At this point you should have both halves of the frame assembled. Well done! Now it is time to insert the
frames into the boatskin.
10. Unfold the boatskin and open it up as much as possible with the hull side down. Note that the bow
(front) end of the skin has a FOLBOT patch sewn in place. Open the Velcro flaps and unzip both zippers.
11. Now insert each frame half into the skin. There are aluminum tracks on the inside of the skin that
align with each keel end of the frame. Move the frame into the skin as far as possible, keeping everything
on center. Make sure all the aluminum tubing ends are tucked into the skin, and that the keel ends are
properly set in the aluminum tracks. Now zip up the front deck to see if the zipper is aligned with the
deck strut. If not, unzip and reposition the frame until centered and zip up the deck. Repeat with rear
deck zipper.
12. You should now have three frame latches in the
middle of the boat not yet engaged, and two sets of
lower longerons not yet connected.
Assemble the bottom keel latch by inserting the
smaller stern end into the larger bow end of the latch
(see photo at left). Slowly press it down toward the
bottom of the boat to stretch out the boatskin. Don’t
worry—nothing will break! The latch may pop back up
when you relieve it, but this is okay for now.

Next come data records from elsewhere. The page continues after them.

Relaxed structures: TiAu4

In TiAu4, one Au atom in 24 was replaced by Li, Cd or In. All runs used one cell of 30 atoms, in which the atoms and the lattice relaxed.

Li substituting for Au in TiAu4 (C2/m), 1 in 24, relaxed in r2SCAN:
30
Lattice="3.2544 3.2672 -5.9709 3.2544 3.2672 5.9709 6.4723 -6.498 0" pbc="T T T"
Au 7.815 -2.535 -4
Ti 6.498 0.028 -3.965
Au 5.17 2.604 -3.92
Au 7.166 -4.563 -1.99
Ti 9.651 -3.262 -1.99
Au 5.785 -1.891 -1.99
Au 8.4 -0.663 -1.99
Au 4.565 0.692 -1.99
Au 7.189 1.951 -1.99
Li 5.908 4.441 -1.99
Au 10.496 -1.338 -0.113
Au 5.17 2.604 -0.061
Au 5.132 -3.918 -0.005
Au 7.815 -2.535 0.019
Au 3.898 -1.324 -0.002
Ti 6.498 0.028 -0.015
Au 2.557 1.353 0.015
Au 9.066 1.375 -0.009
Au 7.814 3.982 0.012
Ti 6.495 -6.442 0.06
Ti 9.75 -3.174 1.931
Au 5.812 -1.892 2
Au 8.387 -0.651 1.995
Au 4.56 0.715 1.978
Au 7.152 1.944 1.992
Au 5.812 4.62 1.975
Au 7.241 -4.605 2.103
Au 7.927 -2.628 3.981
Ti 6.441 0.059 3.981
Au 5.003 2.556 3.981

Li substituting for Au in TiAu4 (C2/m), 1 in 24, relaxed in PBEsol:
30
Lattice="3.2213 3.2337 -5.9351 3.2213 3.2337 5.9351 6.4132 -6.438 0" pbc="T T T"
Au 7.735 -2.519 -3.973
Ti 6.432 0.023 -3.943
Au 5.122 2.578 -3.902
Au 7.096 -4.525 -1.978
Ti 9.566 -3.23 -1.978
Au 5.732 -1.882 -1.978
Au 8.326 -0.662 -1.978
Au 4.518 0.685 -1.978
Au 7.117 1.932 -1.978
Li 5.844 4.407 -1.978
Au 10.385 -1.323 -0.098
Au 5.122 2.578 -0.055
Au 5.091 -3.883 -0.001
Au 7.735 -2.519 0.016
Au 3.864 -1.308 0
Ti 6.432 0.023 -0.014
Au 2.535 1.334 0.014
Au 8.977 1.351 -0.009
Au 7.735 3.938 0.006
Ti 6.433 -6.388 0.055
Ti 9.654 -3.154 1.924
Au 5.756 -1.883 1.988
Au 8.313 -0.65 1.979
Au 4.513 0.704 1.972
Au 7.085 1.926 1.978
Au 5.756 4.568 1.964
Au 7.164 -4.556 2.076
Au 7.83 -2.595 3.957
Ti 6.387 0.05 3.957
Au 4.982 2.535 3.957

Li substituting for Au in TiAu4 (C2/m), 1 in 24, relaxed in HSE06:
30
Lattice="3.258 3.2694 -5.9383 3.258 3.2694 5.9383 6.4756 -6.4984 0" pbc="T T T"
Au 7.825 -2.535 -3.977
Ti 6.5 0.029 -3.943
Au 5.166 2.604 -3.902
Au 7.169 -4.565 -1.979
Ti 9.661 -3.26 -1.979
Au 5.792 -1.889 -1.979
Au 8.404 -0.66 -1.979
Au 4.572 0.693 -1.979
Au 7.192 1.95 -1.979
Li 5.912 4.443 -1.979
Au 10.499 -1.334 -0.111
Au 5.166 2.604 -0.057
Au 5.138 -3.917 0
Au 7.825 -2.535 0.018
Au 3.901 -1.328 0.001
Ti 6.5 0.029 -0.015
Au 2.557 1.355 0.016
Au 9.076 1.383 -0.012
Au 7.823 3.985 0.009
Ti 6.498 -6.445 0.052
Ti 9.756 -3.176 1.927
Au 5.818 -1.887 1.991
Au 8.396 -0.647 1.979
Au 4.565 0.716 1.97
Au 7.159 1.942 1.978
Au 5.815 4.624 1.963
Au 7.241 -4.603 2.091
Au 7.929 -2.613 3.959
Ti 6.451 0.06 3.959
Au 5.023 2.565 3.959

Cd substituting for Au in TiAu4 (C2/m), 1 in 24, relaxed in r2SCAN:
30
Lattice="3.2769 3.2728 -6.0119 3.2769 3.2728 6.0119 6.5007 -6.4926 0" pbc="T T T"
Au 7.847 -2.536 -4.022
Ti 6.541 0.026 -3.995
Au 5.184 2.59 -3.975
Au 7.191 -4.577 -2.004
Ti 9.673 -3.267 -2.004
Au 5.82 -1.894 -2.004
Au 8.435 -0.671 -2.004
Au 4.605 0.694 -2.004
Au 7.237 1.926 -2.004
Cd 5.913 4.535 -2.004
Au 5.149 -3.916 -0.002
Au 7.847 -2.536 0.014
Au 3.945 -1.318 0.007
Au 10.487 -1.3 -0.045
Ti 6.541 0.026 -0.013
Au 2.575 1.352 0.016
Au 9.117 1.385 -0.009
Au 5.184 2.59 -0.033
Au 7.912 3.996 0.024
Ti 6.52 -6.431 0.062
Ti 9.797 -3.158 1.942
Au 7.21 -4.572 2.049
Au 5.84 -1.888 2.013
Au 8.426 -0.643 2.006
Au 4.635 0.723 1.98
Au 7.222 1.954 1.997
Au 5.852 4.625 1.988
Au 7.92 -2.569 4.008
Ti 6.513 0.047 4.008
Au 5.155 2.592 4.008

Cd substituting for Au in TiAu4 (C2/m), 1 in 24, relaxed in PBEsol:
30
Lattice="3.2414 3.2382 -5.9705 3.2414 3.2382 5.9705 6.446 -6.4396 0" pbc="T T T"
Au 7.769 -2.525 -3.99
Ti 6.476 0.018 -3.968
Au 5.14 2.562 -3.955
Au 7.125 -4.543 -1.99
Ti 9.594 -3.241 -1.99
Au 5.769 -1.887 -1.99
Au 8.362 -0.672 -1.99
Au 4.558 0.687 -1.99
Au 7.164 1.907 -1.99
Cd 5.845 4.498 -1.99
Au 5.111 -3.887 -0.001
Au 7.77 -2.525 0.01
Au 3.909 -1.308 0.004
Au 10.383 -1.297 -0.035
Ti 6.476 0.018 -0.012
Au 2.551 1.333 0.013
Au 9.027 1.354 -0.007
Au 5.14 2.562 -0.025
Au 7.826 3.943 0.021
Ti 6.462 -6.385 0.057
Ti 9.703 -3.147 1.933
Au 7.142 -4.535 2.026
Au 5.785 -1.884 1.997
Au 8.352 -0.649 1.991
Au 4.584 0.705 1.969
Au 7.15 1.931 1.986
Au 5.793 4.572 1.977
Au 7.826 -2.548 3.98
Ti 6.452 0.034 3.98
Au 5.116 2.563 3.98

Cd substituting for Au in TiAu4 (C2/m), 1 in 24, relaxed in HSE06:
30
Lattice="3.2942 3.274 -5.9708 3.2942 3.274 5.9708 6.521 -6.4809 0" pbc="T T T"
Au 7.877 -2.53 -3.995
Ti 6.566 0.033 -3.97
Au 5.201 2.598 -3.95
Au 7.217 -4.567 -1.99
Ti 9.711 -3.253 -1.99
Au 5.842 -1.885 -1.99
Au 8.457 -0.664 -1.99
Au 4.633 0.703 -1.99
Au 7.264 1.931 -1.99
Cd 5.95 4.541 -1.99
Au 5.163 -3.91 0
Au 7.877 -2.53 0.014
Au 3.96 -1.316 0.009
Au 10.517 -1.289 -0.045
Ti 6.566 0.033 -0.011
Au 2.589 1.355 0.017
Au 9.159 1.396 -0.012
Au 5.201 2.598 -0.03
Au 7.959 4.003 0.024
Ti 6.541 -6.422 0.056
Ti 9.835 -3.148 1.934
Au 7.223 -4.563 2.036
Au 5.865 -1.878 2.003
Au 8.457 -0.636 1.991
Au 4.665 0.729 1.966
Au 7.255 1.958 1.981
Au 5.883 4.629 1.973
Au 7.956 -2.555 3.981
Ti 6.546 0.052 3.981
Au 5.192 2.599 3.981

In substituting for Au in TiAu4 (C2/m), 1 in 24, relaxed in r2SCAN:
30
Lattice="3.2721 3.2603 -6.0663 3.2721 3.2603 6.0663 6.4891 -6.4658 0" pbc="T T T"
Ti 9.778 -3.155 -5.996
Au 7.825 -2.529 -4.055
Ti 6.533 0.023 -4.031
Au 5.183 2.585 -4.009
Au 7.17 -4.566 -2.022
Ti 9.65 -3.247 -2.022
Au 5.806 -1.891 -2.022
Au 8.413 -0.671 -2.022
Au 4.604 0.693 -2.022
Au 7.225 1.923 -2.022
In 5.921 4.534 -2.022
Au 5.138 -3.904 -0.002
Au 7.825 -2.529 0.011
Au 3.945 -1.312 0.01
Au 10.457 -1.29 -0.034
Ti 6.533 0.023 -0.013
Au 2.571 1.346 0
Au 9.1 1.38 -0.009
Au 5.183 2.585 -0.036
Au 7.899 3.993 0.034
Ti 9.778 -3.155 1.952
Au 5.828 -1.881 2.031
Au 8.41 -0.644 2.024
Au 4.627 0.733 1.988
Au 7.217 1.948 2.013
Au 5.844 4.606 2.022
Au 7.185 -4.551 2.056
Au 7.892 -2.55 4.044
Ti 6.51 0.037 4.044
Au 5.186 2.587 4.044

In substituting for Au in TiAu4 (C2/m), 1 in 24, relaxed in PBEsol:
30
Lattice="3.2324 3.2245 -6.0366 3.2324 3.2245 6.0366 6.4241 -6.4087 0" pbc="T T T"
Ti 9.67 -3.136 -5.968
Au 7.736 -2.514 -4.031
Ti 6.46 0.017 -4.011
Au 5.132 2.555 -3.997
Au 7.093 -4.528 -2.012
Ti 9.554 -3.222 -2.012
Au 5.747 -1.881 -2.012
Au 8.332 -0.67 -2.012
Au 4.548 0.687 -2.012
Au 7.142 1.901 -2.012
In 5.844 4.494 -2.012
Au 5.091 -3.871 -0.001
Au 7.736 -2.514 0.007
Au 3.902 -1.299 0.005
Au 10.339 -1.285 -0.025
Ti 6.46 0.017 -0.014
Au 2.545 1.326 0.001
Au 8.998 1.349 -0.006
Au 5.132 2.555 -0.027
Au 7.804 3.936 0.031
Ti 9.67 -3.136 1.943
Au 7.107 -4.51 2.038
Au 5.765 -1.876 2.018
Au 8.323 -0.646 2.013
Au 4.571 0.711 1.981
Au 7.134 1.925 2.007
Au 5.777 4.55 2.012
Au 7.788 -2.528 4.024
Ti 6.439 0.028 4.024
Au 5.132 2.556 4.024

In substituting for Au in TiAu4 (C2/m), 1 in 24, relaxed in HSE06:
30
Lattice="3.3022 3.2642 -5.9992 3.3022 3.2642 5.9992 6.5319 -6.4567 0" pbc="T T T"
Ti 9.854 -3.15 -5.937
Au 7.874 -2.527 -4.011
Ti 6.58 0.033 -3.99
Au 5.215 2.605 -3.96
Au 7.223 -4.56 -2
Ti 9.717 -3.231 -2
Au 5.842 -1.884 -2
Au 8.453 -0.665 -2
Au 4.656 0.706 -2
Au 7.28 1.936 -2
In 6.013 4.553 -2
Au 5.162 -3.901 -0.001
Au 7.874 -2.527 0.012
Au 3.976 -1.307 0.017
Au 10.516 -1.283 -0.043
Ti 6.58 0.033 -0.01
Au 2.593 1.351 0.003
Au 9.175 1.389 -0.015
Au 5.215 2.605 -0.04
Au 7.982 4.01 0.04
Ti 9.854 -3.15 1.937
Au 7.214 -4.547 2.043
Au 5.873 -1.875 2.015
Au 8.464 -0.636 2.001
Au 4.68 0.745 1.96
Au 7.278 1.958 1.983
Au 5.895 4.616 1.997
Au 7.966 -2.544 3.999
Ti 6.571 0.041 3.999
Au 5.268 2.599 3.999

Check that the keel ends are within the aluminum
tracks on the inside of the skin by feeling the
alignment on the outside of the skin.
13. The side frame latches are joined in the same way
as the bottom keel latch. You may need to push
downward slightly as you close each latch. Avoid
trapping the clear sponson tubes in the latches, but
don’t worry if this happens—you can always free them
afterward.
All latches should now be closed and the boatskin
tight.
14. Now join the two sets of lower longerons. For each
set, slide the external tube out of the way (you may
need to disengage the snap button first), and line up
the two ends of the longeron. The tubing must be
straight so that you can now slide the external tube
back over the joint. Engage the snap button by
twisting the pieces until the button pops up into the
hole provided (see photo at left).
Don’t worry if you cannot engage the button in the hole, as this is not mandatory. Just make sure the
sliding tube is positioned directly over the point where the two longerons meet. The tube will not move
when the longeron is in its natural curved position.
15. To complete the frame, install crossframes 3, 4 and 5 into position. Remember, crossframe 3 must be
oriented properly so that its metal bracket engages the keyhole plates at the proper angle. If the angle is
not correct, simply reverse the crossframe. Sticker #3 and #5 must face the cockpit, and sticker #4 faces
the stern (back).
Tip: You may find it easier to attach the crossframe to the sideframe from the opposite side of the boat.